Binam is an immigrant who was being held at a detention center in the South Georgia town of Ocilla. According to NPR, the 30-year-old was seeking treatment for an irregular menstrual cycle. After what she thought would be a routine procedure to remove tissue from her uterus for that condition, doctors informed Binam they also removed one of her fallopian tubes without her consent, the result of which may be an inability to have children.
Afterward, in a scene you would normally see in an action movie, Binam was nearly deported to Cameroon. While she was standing on the tarmac awaiting departure, members of Congress intervened and put a stop to her travel. Democratic Representative Pramila Jayapal said it felt like ICE was trying to rush through Binam’s deportation.
Apparently Binam is not the only one to experience this. Many other immigrant women say they’ve been subjected to unwanted hysterectomies and other gynecological procedures at that same facility in our state. More than 170 lawmakers have now signed a letter calling for an investigation into these women’s stories, including one from a whistleblowing nurse at the facility. ICE, however, denies all these claims.

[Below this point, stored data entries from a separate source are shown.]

First-principles data

Crystal; Symmetry; System; Method; Result
BaTiO3; C2/c; (001) surface, 11.9-Å-thick slab; HSE06; "average nearest-neighbour interatomic distance 1.944 Å; distance between the top and bottom atomic planes of the slab 10.68 Å; smallest interatomic separation 1.729 Å"
LuCuO2; R-3m; (11-20) surface, 3.4-Å-thick slab; HSE06; "average nearest-neighbour interatomic distance 1.878 Å; distance between the top and bottom atomic planes of the slab 1.948 Å; smallest interatomic separation 1.812 Å"
Ni2AuCuSn4; P-3m1; (10-10) surface, 7.0-Å-thick slab; r2SCAN; "average nearest-neighbour interatomic distance 2.544 Å; distance between the top and bottom atomic planes of the slab 5.650 Å; smallest interatomic separation 2.476 Å"
MgZrAg; P4/nmm; (110) surface, 11.6-Å-thick slab; r2SCAN; "average nearest-neighbour interatomic distance 2.845 Å; distance between the top and bottom atomic planes of the slab 9.700 Å; smallest interatomic separation 2.768 Å"
LaAgOSe; P4/nmm; (100) surface, 4.1-Å-thick slab; HSE06; "average nearest-neighbour interatomic distance 2.426 Å; distance between the top and bottom atomic planes of the slab 2.855 Å; smallest interatomic separation 2.219 Å"
NiAu2Zn; P4mm; (110) surface, 4.0 Å film; r2SCAN; "average nearest-neighbour interatomic distance 2.488 Å; distance between the top and bottom atomic planes of the slab 2.476 Å; smallest interatomic separation 2.392 Å"
Sc2FeCo3; P63/mmc; (10-10) surface, 8.4-Å-thick slab; PBEsol; "average nearest-neighbour interatomic distance 2.463 Å; distance between the top and bottom atomic planes of the slab 7.117 Å; smallest interatomic separation 2.319 Å"
Ni2AuSn2Sb2; R-3m; (10-11) surface, 3.7-Å-thick slab; r2SCAN; "average nearest-neighbour interatomic distance 2.550 Å; distance between the top and bottom atomic planes of the slab 2.067 Å; smallest interatomic separation 2.491 Å"
Mg5CdS6; -; (010)-oriented film, around 11 Å thick, {110} surface in the parent cubic setting, substitutional Te on the outermost S sites; PBEsol; "average nearest-neighbour interatomic distance 2.573 Å; vertical height h between the lowest and highest atoms 10.46 Å; nearest-neighbour distance from a substitution site to the rest of the slab 2.774 Å"
LiLa2SbO6; P21/c; (010) surface, 5.7 Å film; HSE06; "average nearest-neighbour interatomic distance 2.005 Å; distance between the top and bottom atomic planes of the slab 5.045 Å; smallest interatomic separation 1.915 Å"
TiCu2; Cmcm; (100) surface, 15.7 Å film; r2SCAN; "average nearest-neighbour interatomic distance 2.558 Å; distance between the top and bottom atomic planes of the slab 14.69 Å; smallest interatomic separation 2.545 Å"
Ti3Te; Pm-3m; (111) surface, 14.1-Å-thick slab; r2SCAN; "average nearest-neighbour interatomic distance 2.820 Å; distance between the top and bottom atomic planes of the slab 12.40 Å; smallest interatomic separation 2.754 Å"
NiCuAl3; R3m; (11-20) surface, 8.3-Å-thick slab; r2SCAN; "average nearest-neighbour interatomic distance 2.439 Å; distance between the top and bottom atomic planes of the slab 6.980 Å; smallest interatomic separation 2.322 Å"
Ca6Mg2N; Fm-3m; (111) surface, 5.9-Å-thick slab; r2SCAN; "average nearest-neighbour interatomic distance 2.667 Å; distance between the top and bottom atomic planes of the slab 2.736 Å; smallest interatomic separation 2.425 Å"
Ta4WRu; P4/mmm; (110) surface, 9.0 Å film; r2SCAN; "average nearest-neighbour interatomic distance 2.683 Å; distance between the top and bottom atomic planes of the slab 6.728 Å; smallest interatomic separation 2.560 Å"
Hf4TiC5; -; (100) film, about 7 Å thick ({310} on the underlying cubic axes), with Ge for the outermost C; PBEsol; "average nearest-neighbour interatomic distance 2.139 Å; vertical height h between the lowest and highest atoms 7.113 Å; nearest-neighbour distance from a substitution site to the rest of the slab 2.030 Å"
MgSc2B6; P6/mmm; (10-10) surface, 14.0 Å film; r2SCAN; "average nearest-neighbour interatomic distance 1.980 Å; distance between the top and bottom atomic planes of the slab 12.66 Å; smallest interatomic separation 1.595 Å"
FeCo2Ni; P4mm; (110) surface, 5.2-Å-thick slab; PBEsol; "average nearest-neighbour interatomic distance 2.412 Å; distance between the top and bottom atomic planes of the slab 3.481 Å; smallest interatomic separation 2.385 Å"
Fe2Ir; C2/m; (001) surface, 5.8 Å film; r2SCAN; "average nearest-neighbour interatomic distance 2.498 Å; distance between the top and bottom atomic planes of the slab 4.354 Å; smallest interatomic separation 2.479 Å"
Sc2PtPd; -; (110)-oriented film, ~9 Å thick, outermost Pd replaced by Li; PBEsol; "average nearest-neighbour interatomic distance 2.720 Å; vertical height h between the lowest and highest atoms 7.193 Å; nearest-neighbour distance from a substitution site to the rest of the slab 2.900 Å"
YbAl2Si2; P-3m1; (11-20) surface, 16.5-Å-thick slab; r2SCAN; "average nearest-neighbour interatomic distance 2.570 Å; distance between the top and bottom atomic planes of the slab 14.77 Å; smallest interatomic separation 2.446 Å"
BaPd2SnSb; P21/m; (010) surface, 7.0-Å-thick slab; r2SCAN; "average nearest-neighbour interatomic distance 2.816 Å; distance between the top and bottom atomic planes of the slab 4.962 Å; smallest interatomic separation 2.586 Å"
CsMgBr3; P63/mmc; (10-10) surface, 13.1-Å-thick slab; HSE06; "average nearest-neighbour interatomic distance 2.882 Å; distance between the top and bottom atomic planes of the slab 10.96 Å; smallest interatomic separation 2.643 Å"
GaAsO4; C2221; (110) surface, 5.0-Å-thick slab; r2SCAN; "average nearest-neighbour interatomic distance 1.715 Å; distance between the top and bottom atomic planes of the slab 2.423 Å; smallest interatomic separation 1.680 Å"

Allow me to emphasize this again: women of color are being sterilized without their consent while being detained because of the color of their skin. Atrocities such as these committed on fellow human beings is not something of the past. This is not a story from Europe during World War II or syphilis experiments last century in Alabama. This is happening now, in our own backyard.
I’ve argued for many years that history is the most important subject offered in school because it gives an exact blueprint of what results come from which actions. Depictions of both successes and mistakes are at our fingertips, yet we groan at having to memorize dates and argue that it’s a waste of time to learn about dead people. And as a result, we repeat the same behaviors that should have been left in our textbooks.
However, I’m learning another subject from our youth is in dire need of the spotlight. A friend recently sent me a video of a young man, outlining the structure of our government to others in an effort to motivate them to vote. The simple explanation of what each branch is responsible for was shocking to me as this too was explained in Civics class. Yet the friend who sent it confessed she needed to brush up on the topic herself. I said I hope she finds this country a great machine, but that we have to pay better attention to its maintenance. That way I have an answer for my son and his children when they ask if I realized what was happening around me now, and why I didn’t’t do anything to stop the worst in human behavior.